**Task statement**:
Only lines with the string "positive" should be returned from the data below.

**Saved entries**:
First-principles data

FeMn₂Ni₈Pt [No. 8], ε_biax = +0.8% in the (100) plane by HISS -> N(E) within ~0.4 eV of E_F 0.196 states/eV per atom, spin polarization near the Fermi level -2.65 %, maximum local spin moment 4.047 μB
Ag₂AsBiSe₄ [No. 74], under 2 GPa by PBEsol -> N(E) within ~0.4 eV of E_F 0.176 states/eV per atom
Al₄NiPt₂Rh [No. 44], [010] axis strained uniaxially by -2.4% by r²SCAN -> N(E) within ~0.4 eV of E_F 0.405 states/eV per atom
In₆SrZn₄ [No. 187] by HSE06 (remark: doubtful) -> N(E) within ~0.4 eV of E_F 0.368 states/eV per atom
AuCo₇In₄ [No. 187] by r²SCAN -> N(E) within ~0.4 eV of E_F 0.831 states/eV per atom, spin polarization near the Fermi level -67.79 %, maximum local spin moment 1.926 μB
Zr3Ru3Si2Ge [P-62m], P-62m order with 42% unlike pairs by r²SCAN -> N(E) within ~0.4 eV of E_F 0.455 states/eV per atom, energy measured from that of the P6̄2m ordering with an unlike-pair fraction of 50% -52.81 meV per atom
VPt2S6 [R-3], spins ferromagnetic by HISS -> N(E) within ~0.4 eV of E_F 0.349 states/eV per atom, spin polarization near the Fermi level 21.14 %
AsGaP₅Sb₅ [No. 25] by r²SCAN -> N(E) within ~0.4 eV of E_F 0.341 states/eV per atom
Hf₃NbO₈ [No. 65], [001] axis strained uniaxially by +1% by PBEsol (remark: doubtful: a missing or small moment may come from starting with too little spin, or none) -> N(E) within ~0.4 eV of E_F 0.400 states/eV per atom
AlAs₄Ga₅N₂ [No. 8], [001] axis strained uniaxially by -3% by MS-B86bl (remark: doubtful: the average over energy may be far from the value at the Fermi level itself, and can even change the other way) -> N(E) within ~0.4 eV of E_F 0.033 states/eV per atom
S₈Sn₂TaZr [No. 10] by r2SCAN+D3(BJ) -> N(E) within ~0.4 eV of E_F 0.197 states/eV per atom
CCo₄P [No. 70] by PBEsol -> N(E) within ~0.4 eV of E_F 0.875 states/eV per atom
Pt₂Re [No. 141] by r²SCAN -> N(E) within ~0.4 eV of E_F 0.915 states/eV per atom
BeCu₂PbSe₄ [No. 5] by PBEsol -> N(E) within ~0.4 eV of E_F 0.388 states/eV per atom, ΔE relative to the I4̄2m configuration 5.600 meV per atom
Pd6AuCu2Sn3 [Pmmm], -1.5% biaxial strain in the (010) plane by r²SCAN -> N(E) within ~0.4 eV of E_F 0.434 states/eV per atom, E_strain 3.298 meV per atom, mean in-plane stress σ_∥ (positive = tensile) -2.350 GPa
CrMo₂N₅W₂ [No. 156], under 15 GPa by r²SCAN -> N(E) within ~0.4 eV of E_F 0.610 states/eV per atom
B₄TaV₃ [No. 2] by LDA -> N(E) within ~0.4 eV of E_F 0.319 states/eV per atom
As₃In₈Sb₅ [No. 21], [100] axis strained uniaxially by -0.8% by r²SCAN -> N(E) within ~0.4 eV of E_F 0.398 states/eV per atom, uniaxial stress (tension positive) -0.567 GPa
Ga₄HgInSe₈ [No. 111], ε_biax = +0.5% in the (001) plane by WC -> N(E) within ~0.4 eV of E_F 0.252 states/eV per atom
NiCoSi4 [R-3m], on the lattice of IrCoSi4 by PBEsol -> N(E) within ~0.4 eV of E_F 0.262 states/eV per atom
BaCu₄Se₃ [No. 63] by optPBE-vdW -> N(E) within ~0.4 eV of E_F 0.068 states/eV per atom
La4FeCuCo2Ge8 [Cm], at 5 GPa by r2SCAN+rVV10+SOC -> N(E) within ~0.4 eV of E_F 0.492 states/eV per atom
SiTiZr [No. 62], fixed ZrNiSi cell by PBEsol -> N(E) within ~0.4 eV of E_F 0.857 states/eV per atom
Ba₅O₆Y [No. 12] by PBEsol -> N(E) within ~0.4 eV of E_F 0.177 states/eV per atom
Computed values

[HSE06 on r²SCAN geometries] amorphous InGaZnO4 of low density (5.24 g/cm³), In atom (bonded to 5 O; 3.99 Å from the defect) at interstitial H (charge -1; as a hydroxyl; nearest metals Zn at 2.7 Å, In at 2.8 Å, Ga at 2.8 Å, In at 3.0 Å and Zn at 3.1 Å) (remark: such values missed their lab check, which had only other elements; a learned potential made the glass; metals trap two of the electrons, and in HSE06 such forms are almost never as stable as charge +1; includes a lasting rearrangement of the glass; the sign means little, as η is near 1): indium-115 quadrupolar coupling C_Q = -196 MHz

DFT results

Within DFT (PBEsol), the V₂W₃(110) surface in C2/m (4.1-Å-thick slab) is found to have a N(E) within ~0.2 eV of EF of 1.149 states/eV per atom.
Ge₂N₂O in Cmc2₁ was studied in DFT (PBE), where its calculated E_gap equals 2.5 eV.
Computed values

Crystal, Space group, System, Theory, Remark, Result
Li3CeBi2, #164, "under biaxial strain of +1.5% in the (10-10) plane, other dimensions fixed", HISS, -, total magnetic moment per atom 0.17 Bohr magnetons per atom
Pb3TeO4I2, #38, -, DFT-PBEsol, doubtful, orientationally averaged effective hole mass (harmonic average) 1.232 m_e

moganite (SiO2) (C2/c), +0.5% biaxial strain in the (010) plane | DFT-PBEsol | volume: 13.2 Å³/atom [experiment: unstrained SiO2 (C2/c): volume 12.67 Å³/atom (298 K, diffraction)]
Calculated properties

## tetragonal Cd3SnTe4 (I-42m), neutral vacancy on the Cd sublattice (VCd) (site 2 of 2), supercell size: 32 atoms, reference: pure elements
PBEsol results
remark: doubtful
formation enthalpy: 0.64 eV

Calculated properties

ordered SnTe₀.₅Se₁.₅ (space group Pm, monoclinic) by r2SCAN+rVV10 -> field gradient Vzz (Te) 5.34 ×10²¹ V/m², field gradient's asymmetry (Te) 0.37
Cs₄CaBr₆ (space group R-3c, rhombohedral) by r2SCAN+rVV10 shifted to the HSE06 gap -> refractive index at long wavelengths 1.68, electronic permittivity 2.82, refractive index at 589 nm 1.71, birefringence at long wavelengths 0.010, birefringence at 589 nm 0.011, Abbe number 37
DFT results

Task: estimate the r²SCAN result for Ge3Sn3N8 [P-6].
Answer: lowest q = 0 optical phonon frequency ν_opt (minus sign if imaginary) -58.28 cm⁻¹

**Written reply**:
Pd6AuCu2Sn3 [Pmmm], -1.5% biaxial strain in the (010) plane by r²SCAN -> N(E) within ~0.4 eV of E_F 0.434 states/eV per atom, E_strain 3.298 meV per atom, mean in-plane stress σ_∥ (positive = tensile) -2.350 GPa
As₃In₈Sb₅ [No. 21], [100] axis strained uniaxially by -0.8% by r²SCAN -> N(E) within ~0.4 eV of E_F 0.398 states/eV per atom, uniaxial stress (tension positive) -0.567 GPa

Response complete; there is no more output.